Available logo

Brookfield report forecasts $7T in AI infrastructure — and every node is a security risk

September 17, 2025
long hallway with glass doors leading to another room

AI infrastructure is scaling at breakneck speed, with massive investment fueling new data centers, GPU clusters, and edge systems. That growth also expands the attack surface, raising the risk of costly breaches, operational disruption, and compromised trust for organizations across industries.

Building the Backbone of AI,” a new report by Brookfield, a global investment firm whose Brookfield Asset Management (BAM) division boasts more than $1T in assets under management (AUM), estimates that more than $7 trillion will be invested in AI infrastructure over the next decade — spanning upgraded power grids, global connectivity from fiber and telecommunications to satellites, and modular hardware designed to keep pace with rapid innovation. 

This expansion is actively multiplying the attack surface. Every new node, from hyperscale cloud facilities to portable edge units, introduces fresh opportunities for cyber and physical threats. (Crucially, our SanQtum cybersecurity solution secures nodes as this attack surface expands and infrastructure becomes more distributed.) And as AI gets baked into more software and apps that didn't have it before, the digital attack surface multiplies, too — making every added piece of intelligence an exponential vulnerability multiplier.

For leaders across industries like healthcare, energy, industrial, financial, government, manufacturing, and transportation and logistics, it’s critical to understand the scope of this emerging threat landscape.

Key trends from Brookfield’s report — and their cybersecurity implications

The Brookfield report — which outlines opportunities to invest in the infrastructure that is expected to support the next industrial revolution — sheds detailed light on key trends with deep implications for cybersecurity.

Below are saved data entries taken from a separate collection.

Values estimated by a neural network for known or invented materials:

Within ML-HSE06, YNa<sub>9</sub>O<sub>6</sub> (space group I4/m) is found to have an α<sub>e</sub> of 21 Å³ per formula unit.

Within ML-r²SCAN+rVV10 with HSE06 band edges, the RbNdS<sub>2</sub>(10-14)/BaMg<sub>2</sub>P<sub>2</sub>(10-11) interface (remark: 4f levels left out) is found to have a conduction band lineup (RbNdS<sub>2</sub> measured from BaMg<sub>2</sub>P<sub>2</sub>) of 0.0 eV.

CrSn(AsO4)2 (space group P21/m) was studied in ML-r²SCAN+U, where its F<sub>vib</sub>(200 K) equals 64 meV/atom.

Ti<sub>2</sub>Pt<sub>3</sub>Si<sub>2</sub> (space group C2/m) was studied in ML-r²SCAN, where its longitudinal elastic wave velocity (v<sub>l</sub>) equals 5.1 km/s.

La5GeSb2Te4 (space group R-3m) was studied in ML-r²SCAN+rVV10, where its negative of the ratio of the real to the imaginary part of the permittivity at 633 nm equals 0.0.

GaAg (space group Cmcm) was studied in ML-r²SCAN, where its ρ<sub>0λ</sub> product equals 11 ×10⁻¹⁶ Ω m².

Ag<sub>2</sub>CoMo (space group Pbam) was studied in ML-r²SCAN, where its figure of merit ρλ along the optimal transport axis equals 12 ×10⁻¹⁶ Ω m².

Within ML-r²SCAN and r²SCAN+rVV10, K3As2Te4 (space group P21/c) is found to have a highest polar longitudinal optical phonon frequency of 245 cm-1.

ordered BaTa<sub>2</sub>Si<sub>1.5</sub>Ge<sub>3.5</sub>Ni<sub>2</sub> (space group Cm) was studied in ML-r²SCAN, where its interband contribution to ε<sub>2</sub> at 1.25 eV equals 23.

Within ML-r²SCAN, Nb<sub>4</sub>WC<sub>3</sub>(10-17) surface (space group R-3m) is found to have a mean of the two principal surface stresses (tension positive) of 2.7 N/m.

Within ML-r²SCAN+U+rVV10, FeScKCl<sub>6</sub> (space group C2) is found to have a separation between the lowest conduction band and the next one of the same spin of 0.1 eV.

GaCu<sub>3</sub>Rh (space group P2<sub>1</sub>3) was studied in ML-r²SCAN, where its optical dielectric constant (imaginary part, 633 nm) equals 20.

Within ML-HSE06, Cu<sub>3</sub>SrO<sub>4</sub>(111) surface (space group Cmmm) (from the bulk band edges) is found to have an electron affinity (EA) of 3.1 eV.

Cu<sub>11</sub>PtCa (space group C2/m) was studied in ML-r²SCAN, where its D<sub>calc</sub> equals 9.0 g/cm^3.

Pd<sub>10</sub>YSr (space group Pmmm) was studied in ML-r²SCAN, where its optical dielectric constant (imaginary part, 633 nm) equals 19.

Within ML-r²SCAN, Y<sub>5</sub>Ge<sub>2</sub>P<sub>2</sub> (space group P2<sub>1</sub>/m) is found to have a lowest plasmon frequency of 15 eV.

  1. Inference will dominate AI workloads by 2030. The report forecasts that most compute will soon be spent on inference, not training. AI inference is the ability of a trained AI model to recognize patterns and draw conclusions from information it hasn’t seen before. It underpins many of AI’s most exciting applications, such as generative AI, and allows models to imitate the way people think, reason, and respond to prompts.

    While AI training typically occurs in centralized, hyperscale cloud data centers, inference increasingly happens at the edge — on distributed, sometimes portable devices that require near real-time, ultra-low latency access to compute resources. 

    This shift means that model integrity, runtime protection, and on-device data security will be just as important as securing training pipelines in centralized environments.
  2. Distributed deployment expands the attack surface. Edge systems, mobile units, and geographically scattered nodes offer inherent security advantages — deployments with limited access points can be more resilient against cyber attacks targeting centralized infrastructure like telecom networks or power grids. But distributed deployments are also often physically exposed, harder to monitor, and attractive targets for theft or tampering.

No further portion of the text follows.